■ **What you are asked to do**
According to the post about California storms and the drought, roughly how many gallons per second were flowing into Lake Shasta when the storms there were at their heaviest?

■ **Extract provided**
California Storms: A Dent in the Drought

Spillway at Alpine Lake on Mt. Tamalpais. File photo: Marin Municipal Water District
Spillway at Alpine Lake on Mt. Tamalpais. File photo: Marin Municipal Water District

A version of this post also appears on Dan Brekke’s personal blog, Infospigot. Also see our updated map of reservoir conditions at the end of this post.

By Dan Brekke

Is California’s drought over? OK, let’s take a step back. Yes, I realize one could debate whether the last three years in California actually constitute a drought. But that’s a discussion for another time. For now, I think everyone can agree that we’ve had lower-than-average precipitation for the past three years.

The only reason to ask the question is that, after the first half of the wet season delivered only spotty rain, we’ve had a pretty solid week of downpours. Water is sluicing into our reservoirs, and the hills are greening up. Some counties, like Marin, have water tumbling down the spillways. All of that is a sign of what we think winter should be here.

My favorite water statistic from last week: when the storms were at their heaviest around Lake Shasta, California’s biggest reservoir, water was flowing into the lake at about 500,000 gallons per second. That’s 1.5 acre feet, or about enough for two-to-three “average” households for a year, every second.*

Amazing numbers like that aside, the people who get paid to think about whether the drought is over say “not yet.” Last week, Quest managing editor Paul Rogers wrote a good summary of the situation, for The San Jose Mercury News.

Rogers’ story does contain one bit of quirky California thinking about rain and water, though. He quotes a well established local meteorologist, Jan Null, about where we stand in terms of normal rainfall, saying: “This is a great start, but we need to keep it going.”

Of course, Null recognizes better than most that the amount of rain we get and when we get it is out of anyone’s control. But once you understand the importance of water in California, once you get how crucial the winter rains are, there’s a score-keeping aspect to weather-watching here. It becomes second nature to study the rain gauge and the seasonal precipitation table as an index of performance, a reflection on whether a great collective goal is being attained. Lots of rain means we’re doing well (and that we can put the complexities of water supply out of our minds). A dry spell means we’re failing (and the prospect of hell to pay, or at least the strong possibility of stringent conservation measures).

■ **Supplied information**
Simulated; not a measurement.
{"formula": "La2CuAl6Si4", "space_group": "R-3m", "property": "relaxed structure and formation energy", "method": {"name": "r²SCAN", "program": "dft", "known_error": "On alloys and other crystals with few anions or none in our tests, it missed measured formation enthalpies by 0.05 eV per atom and volumes by 1.5% on average. Its competing phases and elements may have used any of our builds. Put on one zero, their energies agreed within 0.13 meV per atom in nine of ten, but about one magnetic run in fifty ended in another state."}, "notes": ["A learned potential took the relaxation's first steps, and DFT finished it. No distortion of lower symmetry was looked for, except any that an order of spins or orbitals brings, so the crystal may be unstable against one.", "The hull is built from a list of measured and predicted phases of these elements, in the same method. Most of those were relaxed by a learned potential and then loosely by DFT, which in a few left the potential's cell as it was.", "In our tests the cohesive energies of 22 transition metals missed by 0.4 eV per atom on average, and a compound carries its elements' errors in proportion.", "The states at the Fermi level are averaged over about 0.1 eV.", "A label such as Al1 counts that element's sites, in the structure's order.", "The formation energy is relative to double hcp La, fcc Cu, fcc Al and diamond Si.", "Our list of phases has no other structure of this formula, so none was compared."], "values": {"formation_energy_eV_per_atom": -0.408, "energy_above_hull_meV_per_atom": 3, "cohesive_energy_eV_per_atom": 4.41, "band_gap_eV": 0.0, "states_at_fermi_level_per_eV_per_atom": 0.24, "unenhanced_sommerfeld_coefficient_mJ_per_K2_per_mol_of_atoms": 0.57, "density_g_per_cm3": 3.87, "volume_Å3_per_atom": 20.31, "magnetic_order": "none", "dimensions_of_bonding": 3, "is_polar": false, "nearest_neighbours_Å": {"Cu–Al": 2.47, "Al–Si": 2.5, "La–Si": 3.07}, "neighbours": {"La": "6 Si (3 at 3.07 and 3 at 3.11 Å) and 6 Al (3 at 3.57 and 3 at 3.64 Å)", "Cu": "8 Al (2 at 2.47 and 6 at 2.51 Å) [cube]", "Al1": "1 Cu at 2.47 Å, 3 Si at 2.54 Å and 3 Al at 2.98 Å", "Al2": "4 Si (3 at 2.50 and 1 at 2.54 Å), 3 Al at 3.04 Å and 3 La at 3.57 Å", "Al3": "3 Cu at 2.51 Å, 1 Si at 2.59 Å and 6 Al (3 at 2.79 and 3 at 2.98 Å)", "Si1": "4 Al (3 at 2.50 and 1 at 2.54 Å) and 3 La at 3.11 Å", "Si2": "4 Al (3 at 2.54 and 1 at 2.59 Å) and 3 La at 3.07 Å"}, "lowest_mixture_of_other_formulas": [{"formula": "LaAl2Si2", "space_group": "P-3m1", "share_of_atoms": 0.577, "formation_energy_eV_per_atom": -0.459, "structure_is_from": "the Materials Project"}, {"formula": "LaCu2Al4Si", "space_group": "P4/nmm", "share_of_atoms": 0.308, "formation_energy_eV_per_atom": -0.475, "structure_is_by_analogy": true}, {"formula": "Al", "share_of_atoms": 0.077}, {"formula": "Si", "share_of_atoms": 0.038}], "energy_above_that_mixture_meV_per_atom": 3}, "structure": {"cell": {"a": 4.166, "c": 52.684}, "sites": [["La", "6c", 0, 0, 0.4321], ["Cu", "3a", 0, 0, 0], ["Al", "6c", 0, 0, 0.0468], ["Al", "6c", 0, 0, 0.1844], ["Al", "6c", 0, 0, 0.32], ["Si", "6c", 0, 0, 0.1361], ["Si", "6c", 0, 0, 0.2709]], "relaxed_in": "r²SCAN", "before_relaxation": {"source": "a guess, made by putting other elements into another crystal's structure, and relaxing or resizing it with learned potentials", "space_group": "R-3m", "cell": {"a": 4.173, "c": 52.762}, "sites": [["La", "6c", 0, 0, 0.4319], ["Cu", "3a", 0, 0, 0], ["Al", "6c", 0, 0, 0.047], ["Al", "6c", 0, 0, 0.1848], ["Al", "6c", 0, 0, 0.3198], ["Si", "6c", 0, 0, 0.1361], ["Si", "6c", 0, 0, 0.2713]]}}, "notes_on_the_results": {"notes": ["The relaxed crystal is itself among the listed phases, one built by analogy with a form of Gd₂AuAl₆Si₄.", "No lower state came from starting with parallel or opposed spins."]}, "run_times": {"relaxation_and_ground_state": ["The learned potential PET-MAD, first guess at the structure, which DFT may not use (13 atoms): 12 s on 4 vCPUs (AMD EPYC).", "r²SCAN single point, 8 runs (13 atoms): from 9 s (169 k-points, light settings) to 20 s (169 k-points, spin-polarised, light settings) on 4 vCPUs (AMD EPYC), summing to 1.8 min.", "r²SCAN single point, 4 runs (26 atoms, spin-polarised, light settings): from 14 s (100 k-points) to 22 s (98 k-points) on 16 vCPUs (AMD EPYC), summing to 71 s.", "r²SCAN relaxation (13 atoms, 196 k-points, 5 steps): 5 s on 16 vCPUs (AMD EPYC).", "r²SCAN single point with band energies (13 atoms, 200 k-points, bands at 111 k-points): 9 s on 16 vCPUs (AMD EPYC).", "Together these used 31 vCPU-minutes."]}}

■ **Reply to the task**
About 500,000 gallons per second.